Corporate buy-in has the potential to foster proactive change, with companies becoming partners and taking a leadership role to help achieve these priorities. Company shareholders - i.e., the owners of those companies - are likely to support management's and the board's efforts in this regard, many of whom have long been proponents of policies and practices that foster economic, racial and climate justice, often in connection with "ESG" (environmental, social and governance) investment strategies.
Companies and their owners are two elements of a single entity. However, the current regulatory structure inhibits a collaborative environment, turning should-be partners into adversaries. The Corporate-Shareholder Communications Initiative ("CSCI") is being launched to address the shortcomings of the current system.
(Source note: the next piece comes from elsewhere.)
were off by 1.0 eV on average (about 80%). RPBE has no dispersion term, so can put a state that dispersion binds, as it does a large adsorbed molecule, far too high. The methods' agreement is therefore also counted without it. A value “on a cluster” is a hybrid's on the slab, corrected to the named method on a cluster that is cut from it, and so isn't independent of that hybrid's."}], "members": [{"member": "0, (*Ge)₂(*GeF)SiF, bond to *GeF (a dimer bond)", "r²SCAN+rVV10": 0.89, "HSE06-D3(BJ)": 1.07, "rev-vdW-DF2": 0.88, "RPBE": 1.28, "ωB97M-V": 1.02}, {"member": "1, (*Ge)₂SiF₂, bond to *Ge (a back bond)", "r²SCAN+rVV10": 0.85, "HSE06-D3(BJ)": 1.1, "rev-vdW-DF2": 0.91, "RPBE": 1.3, "ωB97M-V on a cluster": 1.04}, {"member": "2, (*Ge)SiF₃, bond to *Ge (a back bond)", "note": "No path was found. Earlier steps left its group in a pit, and the value includes the relief of any strain there."}], "agreement": {"margin": 0.03, "all methods but RPBE and ωB97M-V on a cluster": {"on_each_member's_sign": {"agree": 2, "disagree": 0}, "on_each_pair's_order": {"agree": 0, "disagree": 0, "too_close_to_tell": 1}}, "all methods": {"on_each_member's_sign": {"agree": 2, "disagree": 0}, "on_each_pair's_order": {"agree": 0, "disagree": 0, "too_close_to_tell": 1}}, "HSE06-D3(BJ) against r²SCAN+rVV10": {"on_each_member's_sign": {"agree": 2, "disagree": 0}, "on_each_pair's_order": {"agree": 0, "disagree": 0, "too_close_to_tell": 1}, "mean_difference": 0.215, "mean_absolute_difference_as_percent_of_the_mean_size": 24.7, "mean_absolute_difference_in_changes_between_members_as_percent_of_their_mean_size": 175.0}, "rev-vdW-DF2 against r²SCAN+rVV10": {"on_each_member's_sign": {"agree": 2, "disagree": 0}, "on_each_pair's_order": {"agree": 0, "disagree": 0, "too_close_to_tell": 1}, "mean_difference": 0.025, "mean_absolute_difference_as_percent_of_the_mean_size": 4.0, "mean_absolute_difference_in_changes_between_members_as_percent_of_their_mean_size": 175.0}, "RPBE against r²SCAN+rVV10": {"on_each_member's_sign": {"agree": 2, "disagree": 0}, "on_each_pair's_order": {"agree": 0, "disagree": 0, "too_close_to_tell": 1}, "mean_difference": 0.42, "mean_absolute_difference_as_percent_of_the_mean_size": 48.3, "mean_absolute_difference_in_changes_between_members_as_percent_of_their_mean_size": 150.0}}}, {"quantity": "the adsorption energy, in eV", "methods_and_checks": [{"for": ["0, (*Ge)₂(*GeF)SiF, bond to *GeF (a dimer bond)", "2, (*Ge)SiF₃, bond to *Ge (a back bond)"], "about": "Plane-wave PAW DFT on slabs in the DFT code, with no zero-point terms. A learned potential proposed the structures, r²SCAN+rVV10 converged them, and any other method is a single point on those. Where 19 saddles from the same search were set against experiments, mostly for small molecules on silicon and metals, r²SCAN+rVV10's energy from the gas was off by 0.38 eV on average (76% of their mean size), and too low in 18. Against seven measured activation energies of eliminations from silanes, halodisilanes and germanes in the gas, r²SCAN+rVV10 with zero-point terms was off by 0.18 eV on average (8%), and missed our mark on the changes between like reactions (0.28 eV off, or about 100% of their mean size). On those molecules ωB97M-V (7%) and CCSD(T) (5%) met our marks. The highest step of one atom's removal didn't predict the measured activation energies of eight whole etches of Si and SiO₂, and missed our mark. Four of those, all by halogens or their atoms, had a stage for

As described below, current law lacks the "foundational" provisions needed to make the system work. Informal practices have developed to fill the void, but the result is highly inadequate. Lack of structure leaves participants floundering for ways to communicate. It has resulted in new interpretations of existing regulations every few years and has forced SEC staff into an informal role it was never intended to serve, and one that often yields discriminatory results.
The Problem
Companies and their shareholders have a common interest. However, current regulations fail both of them, as there is no established mechanism by which the parties may engage in meaningful dialogue with one another. Adequate disclosure is essential - and there are initiatives to expand the information conveyed to shareholders - but disclosure is a one-way communication. Instead, the shareholder proposal process is the sole formal mechanism by which shareholders and management may interact. That process is, by its nature, adversarial, and is inadequate as a means of substantive communication.
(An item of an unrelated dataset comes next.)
"B2GP-PLYP-D3(BJ)": 1.19, "CCSD(T)": 1.4}], "agreement": {"margin": 0.05, "all methods": {"on_each_member's_sign": {"agree": 6, "disagree": 0}, "on_each_pair's_order": {"agree": 12, "disagree": 2, "too_close_to_tell": 1}}, "PBE0-D3(BJ) against ωB97M-V": {"on_each_member's_sign": {"agree": 6, "disagree": 0}, "on_each_pair's_order": {"agree": 12, "disagree": 0, "too_close_to_tell": 3}, "mean_difference": 0.0233, "mean_absolute_difference_as_percent_of_the_mean_size": 15.2, "mean_absolute_difference_in_changes_between_members_as_percent_of_their_mean_size": 47.4}, "r²SCAN-D4 against ωB97M-V": {"on_each_member's_sign": {"agree": 6, "disagree": 0}, "on_each_pair's_order": {"agree": 12, "disagree": 2, "too_close_to_tell": 1}, "mean_difference": 0.212, "mean_absolute_difference_as_percent_of_the_mean_size": 31.4, "mean_absolute_difference_in_changes_between_members_as_percent_of_their_mean_size": 75.9}, "B2GP-PLYP-D3(BJ) against ωB97M-V": {"on_each_member's_sign": {"agree": 6, "disagree": 0}, "on_each_pair's_order": {"agree": 14, "disagree": 0, "too_close_to_tell": 1}, "mean_difference": -0.0917, "mean_absolute_difference_as_percent_of_the_mean_size": 10.0, "mean_absolute_difference_in_changes_between_members_as_percent_of_their_mean_size": 26.6}, "CCSD(T) against ωB97M-V": {"on_each_member's_sign": {"agree": 5, "disagree": 0}, "on_each_pair's_order": {"agree": 9, "disagree": 0, "too_close_to_tell": 1}, "mean_difference": 0.074, "mean_absolute_difference_as_percent_of_the_mean_size": 11.4, "mean_absolute_difference_in_changes_between_members_as_percent_of_their_mean_size": 48.1}}}, {"quantity": "the peak of the total cross section for ionisation by electrons, in Å²", "methods_and_checks": ["The binary-encounter-Bethe (BEB) model, on Hartree–Fock orbitals from PySCF, with core potentials beyond Ne. On 1 measured peak cross section of a transition metal's compound, BEB is off by 0.30 Å² (2.0%), but that is too few to judge."], "members": [{"member": "Mn(MeCp)(CO) (X = MeCp, methylcyclopentadienyl)", "note": "In the reference determinant of B2GP-PLYP-D3(BJ), Mn(MeCp)(CO) is a mixture of spins (⟨S²⟩ is 6.73, against 6.00 for a pure quintet), which makes B2GP-PLYP-D3(BJ) less sure.", "BEB": 18.7}, {"member": "MnH(CO) (X = H)", "note": "In the reference determinant of CCSD(T), MnH(CO) is a mixture of spins (⟨S²⟩ is 6.69, against 6.00 for a pure quintet), which makes CCSD(T) and B2GP-PLYP-D3(BJ) less sure.", "BEB": 6.58}, {"member": "MnMe(CO) (X = Me)", "note": "In the reference determinant of CCSD(T), MnMe(CO) is a mixture of spins (⟨S²⟩ is 6.70, against 6.00 for a pure quintet), which makes CCSD(T) and B2GP-PLYP-D3(BJ) less sure. MnMe(CO) keeps 1 imaginary mode, of up to 76i cm⁻¹, which pushing the atoms that way didn't remove.", "BEB": 9.17}, {"member": "MnCl(CO) (X = Cl)", "note": "In the reference determinant of CCSD(T), MnCl(CO) is a mixture of spins (⟨S²⟩ is 6.62, against 6.00 for a pure quintet), which makes CCSD(T) and B2GP-PLYP-D3(BJ) less sure.", "BEB": 8.89}, {"member": "MnBr(CO) (X = Br)", "note": "In the reference determinant of CCSD(T), MnBr(CO) is a mixture of spins (⟨S²⟩ is 6.61, against 6.00 for a pure quintet), which makes CCSD(T) and B2GP-PLYP-D3(BJ) less sure.", "BEB": 9.72}, {"member": "MnI(CO) (X = I)", "note": "In the reference determinant of CCSD(T), MnI(CO) is a mixture of spins (⟨S²⟩ is 6.60, against 6.00 for a pure quintet), which makes CCSD(T) and B2GP-PLYP-D3(BJ) less sure.", "BEB": 10.9}]}, {"quantity": "the mean static electronic polarisability, in Å³", "methods_and_checks": ["ωB97M-V without its VV10 term, in PySCF, with all electrons in x2c-TZVPPall and diffuse functions. The polarisability is the electronic part alone, from the dipole in small static fields. The check that follows covers only the members that are marked as within it. On 16 measured polarisabilities (of hydrides, halides, three metallocenes and OsO4), ωB97M-V is off by a mean of 0.31 Å³ (3.6%), which passes the limit of 6% that was set beforehand, as do its trends."], "members": [{"member": "Mn(MeCp)(CO) (X = MeCp, methylcyclopentadienyl)", "note": "In the reference determinant of B2GP-PLYP-D3(BJ), Mn(MeCp)(CO) is a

Receiving a shareholder proposal puts companies on the defensive, pitting them against their shareholder-owners. It also puts the SEC in the untenable position of working against the interests of the shareholders it is charged with protecting by having staff decide the relative rights of the parties through the informal "no-action" process. No-action letters are not intended to serve as precedent, but they invariably do. The process also periodically leads to litigation. While the no-action process has a valid purpose, having SEC staff grant licenses to management to exclude access by shareholders is not one of them.
Many investors successfully engage with their companies by reaching out directly to management. But even when they do engage, there is no uniform way to let all shareholders and other stakeholders know about their discussions, or to make known the company's positions on those matters.
Other investors fail in their efforts to engage, as there is no requirement for companies to respond. Instead, the result is far too often contention, with shareholders left to undertake actions such as public campaigns to put pressure on a company. Lack of communication also results in a series of shareholder proposals during "proxy season," which rarely by themselves bring the matter to a conclusion. Everyone would be better served by having access to a proactive communications process that goes beyond disclosure and reporting requirements.
The Proposed Solution
With the Corporate-Shareholder Communications Initiative ("CSCI"), we propose to form a coalition to create the infrastructure that will support proactive and meaningful communications in an orderly but accessible manner. We will build a consortium of companies, institutional investors and other stakeholders to help define a workable platform, starting with the many that have managed successful resolution through direct dialogue. We will also engage regulators to expand the rules as appropriate, and work with legislators to amend the securities laws if that appears to be necessary.
The participants will recommend a structure for building the technical platform that will serve as the medium by which companies and shareholders will engage. The CSCI will also reach conclusions as to whether the platform should be hosted privately, by a quasi-governmental entity, or as a government program. Either way, we aim to work closely with the SEC, as well as with the White House as part of a cross-priority program working with the various strategic program groups. In that manner, the initiative will more likely succeed in imbedding the priorities into a baseline suite of corporate policies.